Ancient myths of a lost golden age are tragic because the end is always less than the beginning; later is at best a tarnished version of the early. Arianism is a tragic theology because it claims that only the unbegotten origin is full divine; no begotten Second Person can be equal to the unbegotten Father. Orthodox Christianity is not tragic; it is comic, encouraging hope in the age to come and insisting that the “derived” Godhead of the Son and Spirit is identical to the Godhead of the original Father.
Conversions are tragic when they are driven by the desire to exhume a pure origin, a mythic ideal church from which all the others have deviated. Not all conversions are tragic in this sense. But some are.
In that earlier post, I focused on conversions from some form of Protestantism to Roman Catholicism or a branch of Orthodoxy. But it’s glaringly obvious that conversions in the other direction are sometimes (perhaps often) tragic in just this sense.

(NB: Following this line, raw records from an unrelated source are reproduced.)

DFT results

r²SCAN gives strontium copper manganese fluoride (SrCuMnF<sub>7</sub>) in C2 a net magnetization of 0.3 μB/atom. optB86b-vdW predicts that ordered Hf<sub>0.5</sub>Zr<sub>0.5</sub>N in P-6m2 (under uniaxial strain of +1% in the [1-100] direction) (remark: doubtful) has an average band velocity magnitude at E<sub>F</sub> of 4.612 10⁵ m/s. PET-OMat-S (machine-learned potential) gives titanium niobium nitride (TiNb<sub>2</sub>N<sub>3</sub>) in P4/mmm a lowest zone-center optical phonon frequency (negative if imaginary) of -184.3 cm-1. PET-OMAD-S (machine-learned potential) gives ordered PtGe<sub>0.25</sub>Si<sub>0.75</sub> in Pm (under uniaxial strain of +2% in the [100] direction) an E(ε) − E(0) of 2.138 meV atom⁻¹ and a uniaxial stress (tension positive) of 2.297 GPa. GGA-PBE gives K2PtC2 in P-3m1 (+2% biaxial strain in the (0001) plane, other dimensions held) (remark: doubtful) a hole effective mass (harmonic mean over directions) of 0.498 m0. rSCAN predicts that WC-type NNb has a volume of 11 Å³ per atom. In the lab, it shows a volume of 10.44 Å³/atom (diffraction). GGA-PBE predicts that MnFePt in Fmm2 (-4.5% uniaxial strain along [001]) has a net magnetization of 0.0 μB/atom. GGA-PBE predicts that a two-dimensional (2D) nanosheet of gallium sulfide (GaS) (biaxially strained in plane by +3.6%) has an EA of 4.7 eV. GGA-PBEsol gives hafnium zirconium niobium oxide (Hf<sub>2</sub>ZrNbO<sub>8</sub>) in Pmm2 (-0.8% (001) biaxial strain) an E(ε) − E(0) of 2.834 meV atom⁻¹ and an average in-plane normal stress (+ tensile, − compressive) of -4.911 GPa. r²SCAN gives hafnium titanium nitride (Hf<sub>2</sub>TiN<sub>2</sub>) in R3m (remark: doubtful: the average over energy may be far from the value at the Fermi level itself, and can even change the other way) an electronic density of states near the Fermi level (within about 0.2 eV) of 0.299 states/eV per atom. r²SCAN predicts that the Cu-Zr compound CuZr in Cm (-1.5% (010) biaxial strain) has an electronic density of states near the Fermi level (within about 0.2 eV) of 0.894 states/eV per atom. GGA-PBEsol gives tin lead germanide (SnPbGe<sub>2</sub>) in Pmm2 (-2.4% (100) biaxial strain) (remark: doubtful) an E(ε) − E(0) of 7.630 meV atom⁻¹. r²SCAN gives scandium copper selenide (ScCu<sub>3</sub>Se<sub>3</sub>) in R-3 (10 GPa) a volumetric strain of -10.44 %. PET-OMAD-S (machine-learned potential) predicts that a two-dimensional (2D) nanosheet of zirconium telluride (ZrTe<sub>2</sub>) has a lowest zone-center optical phonon frequency (negative if imaginary) of 99.26 cm-1. PBE+D3(BJ) predicts that Br<sub>2</sub>InP<sub>2</sub>V in P-6m2 has a lattice parameter a of 3.667 Å, a unit-cell parameter c of 11.75 Å, a ρ of 4.702 g/cc, a mean distance to the closest neighbouring atom of 2.601 Å, a min. In–1NN distance of 2.916 Å and a d<sub>max</sub> from In to its first coordination shell of 2.916 Å. GGA-PBE gives Ge9Si7 in P3m1 (+1.5% biaxial strain in the (10-10) plane, other dimensions held) a mean distance to the closest neighbouring atom of 2.433 Å, a min. Si–1NN distance of 2.382 Å and a d<sub>max</sub> from Si to its first coordination shell of 2.477 Å. PET-OMat-S (machine-learned potential) gives the Mn-Co-Ni compound MnCo<sub>8</sub>Ni in P3m1 a G<sub>VRH</sub> of 97.99 GPa, an isotropic Young's modulus in the Voigt–Reuss–Hill (VRH) scheme of 235.7 GPa, a C<sub>11</sub> of 281.5 GPa, a C<sub>12</sub> of 84.64 GPa, a C<sub>13</sub> of 40.39 GPa and a C<sub>33</sub> of 295.2 GPa. MACE-MPA-0 (machine-learned potential) gives chromium molybdenum nitride (CrMoN<sub>2</sub>) in P3m1 (P3m1 ordering, 19% unlike pairs) a configurational energy relative to the ordered P3m1 structure containing 12% unlike pairs of 5.039 meV atom⁻¹. PET-OMat-S (machine-learned potential) gives ordered Mg<sub>0.5</sub>Zn<sub>0.5</sub>O in P3m1 (under uniaxial strain of +1.5% in the [0001] direction) a volume of 12 Å³ per atom. GGA-PBEsol gives TiBiFe2O6 in R3, no. 146 (-2.4% [0001] uniaxial strain) a net magnetization of 0.0 μB/atom. HSE06@PBE predicts that 1T-Se<sub>2</sub>Sn has a theoretical VBM–CBM gap of 0.9 eV. In the lab, Se2Sn (P-3m1) shows a band gap of 1.0 eV (1T layered hexagonal (trigonal), optical absorption). GGA-PBEsol gives wurtzite CdTe (relaxed from Cmc2_1) a volume of 34 Å³ per atom. In the lab, CdTe (F-43m) shows a volume of 34.01 Å³/atom (diffraction). PBE+SOC gives AuCu3-type YIn3 in Pm-3m an electronic density of states near the Fermi level (within about 0.2 eV) of 0.475 states/eV per atom. GGA-PBEsol predicts that yttrium scandium indium nitride (YSc<sub>2</sub>InN<sub>4</sub>) in I4/mmm (+2.25% shear deformation between [110] and [001]) has a theoretical VBM–CBM gap of 0.6 eV.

First-principles data

We ran r2SCAN on orthorhombic tungsten phosphide (WP2) (space group No. 36) (r2SCAN-optimized geometry with lattice parameters a < c < b) and found that its areal ballistic conductance for transport normal to the (001) plane is 0.211 ×10¹⁵ S/m², its areal ballistic conductance for transport normal to the (100) plane is 0.193 ×10¹⁵ S/m², its areal ballistic conductance for transport normal to the (010) plane is 0.109 ×10¹⁵ S/m², its areal ballistic conductance for transport normal to the (110) plane is 0.189 ×10¹⁵ S/m², its areal ballistic conductance for transport normal to the (101) plane is 0.192 ×10¹⁵ S/m² and its areal ballistic conductance for transport normal to the (011) plane is 0.205 ×10¹⁵ S/m².
We ran r2SCAN on CaPtIn (space group Pnma) (r2SCAN structure, axes b < a < c) and found that its areal ballistic conductance for transport normal to the (001) plane is 0.355 ×10¹⁵ S/m², its areal ballistic conductance for transport normal to the (100) plane is 0.391 ×10¹⁵ S/m², its areal ballistic conductance for transport normal to the (010) plane is 0.541 ×10¹⁵ S/m², its areal ballistic conductance for transport normal to the (110) plane is 0.530 ×10¹⁵ S/m², its areal ballistic conductance for transport normal to the (101) plane is 0.383 ×10¹⁵ S/m² and its areal ballistic conductance for transport normal to the (011) plane is 0.514 ×10¹⁵ S/m².
We ran PBEsol on tetragonal lanthanum gallium chloride (La3Ga4Cl) (space group No. 140) (cell and coordinates from the r²SCAN meta-GGA) and found that its areal ballistic conductance for transport normal to the (001) plane is 0.257 ×10¹⁵ S/m², its areal ballistic conductance for transport normal to the (100) plane is 0.212 ×10¹⁵ S/m², its areal ballistic conductance for transport normal to the (110) plane is 0.203 ×10¹⁵ S/m², its areal ballistic conductance for transport normal to the (101) plane is 0.248 ×10¹⁵ S/m² and its areal ballistic conductance for transport normal to the (111) plane is 0.234 ×10¹⁵ S/m².
We ran LAK on C49 TiSi2 (space group Cmcm) (remark: not checked against measurements) and found that its areal ballistic conductance for transport normal to the (001) plane is 0.382 ×10¹⁵ S/m², its areal ballistic conductance for transport normal to the (100) plane is 0.365 ×10¹⁵ S/m², its areal ballistic conductance for transport normal to the (010) plane is 0.216 ×10¹⁵ S/m², its areal ballistic conductance for transport normal to the (110) plane is 0.358 ×10¹⁵ S/m², its areal ballistic conductance for transport normal to the (101) plane is 0.383 ×10¹⁵ S/m² and its areal ballistic conductance for transport normal to the (011) plane is 0.375 ×10¹⁵ S/m².
We ran PBEsol on orthorhombic Cu2GeSe3 (space group No. 44) (r2SCAN-optimized geometry with lattice parameters a < c < b) (remark: it has a gap, or nearly one, in some functional, so may be no metal) and found that its areal ballistic conductance for transport normal to the (001) plane is 0.0700 ×10¹⁵ S/m², its areal ballistic conductance for transport normal to the (100) plane is 0.101 ×10¹⁵ S/m², its areal ballistic conductance for transport normal to the (010) plane is 0.0442 ×10¹⁵ S/m², its areal ballistic conductance for transport normal to the (110) plane is 0.0975 ×10¹⁵ S/m², its areal ballistic conductance for transport normal to the (101) plane is 0.0948 ×10¹⁵ S/m² and its areal ballistic conductance for transport normal to the (011) plane is 0.0665 ×10¹⁵ S/m².
We ran PBEsol on hexagonal intermetallic Zr5Sn3 (space group No. 193) (cell and coordinates from the r²SCAN meta-GGA) and found that its areal ballistic conductance for transport normal to the (0001) plane is 0.322 ×10¹⁵ S/m², its areal ballistic conductance for transport normal to the (10-10) plane is 0.213 ×10¹⁵ S/m², its areal ballistic conductance for transport normal to the (11-20) plane is 0.216 ×10¹⁵ S/m² and its areal ballistic conductance for transport normal to the (10-11) plane is 0.293 ×10¹⁵ S/m².
When tetragonal intermetallic CaGa2Al2 (space group No. 139) (cell and coordinates from the r²SCAN meta-GGA) is calculated with HSE06, the areal ballistic conductance for transport normal to the (001) plane is 0.281 ×10¹⁵ S/m², the areal ballistic conductance for transport normal to the (100) plane is 0.457 ×10¹⁵ S/m², the areal ballistic conductance for transport normal to the (110) plane is 0.465 ×10¹⁵ S/m², the areal ballistic conductance for transport normal to the (101) plane is 0.436 ×10¹⁵ S/m² and the areal ballistic conductance for transport normal to the (111) plane is 0.454 ×10¹⁵ S/m².
When orthorhombic hafnium nickel germanide (HfNiGe) (space group No. 62) (r2SCAN cell and atomic positions, with c > a > b) is calculated with HSE06 (remark: its Fermi surface is small, so slight doping could change this greatly), the areal ballistic conductance for transport normal to the (001) plane is 0.0405 ×10¹⁵ S/m², the areal ballistic conductance for transport normal to the (100) plane is 0.0312 ×10¹⁵ S/m², the areal ballistic conductance for transport normal to the (010) plane is 0.0626 ×10¹⁵ S/m², the areal ballistic conductance for transport normal to the (110) plane is 0.0576 ×10¹⁵ S/m², the areal ballistic conductance for transport normal to the (101) plane is 0.0391 ×10¹⁵ S/m² and the areal ballistic conductance for transport normal to the (011) plane is 0.0594 ×10¹⁵ S/m².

Conversions from Catholicism or Orthodoxy to Protestantism are sometimes driven by an implicitly Harnackian view of church history - that the church early on fell into a hidebound “Catholicism” as a result of an acute Hellenization. Efforts to recover the purity of a pre-Constantinian church drink from the same stream. The aim of the convert is to discover the pure (free Protestant) church of the apostles. Every restorationist movement in the history of Protestantism - and there are many - is tragic.
Protestantism isn’t necessarily and inherently tragic, and I don’t think that the main Reformers were driven by a naive hope that they could recover the first century. But it’s not difficult to discern a tragic element in Protestantism already in the sixteenth century.
In short, Protestants can be as tragic - and therefore as un-orthodox - as anyone.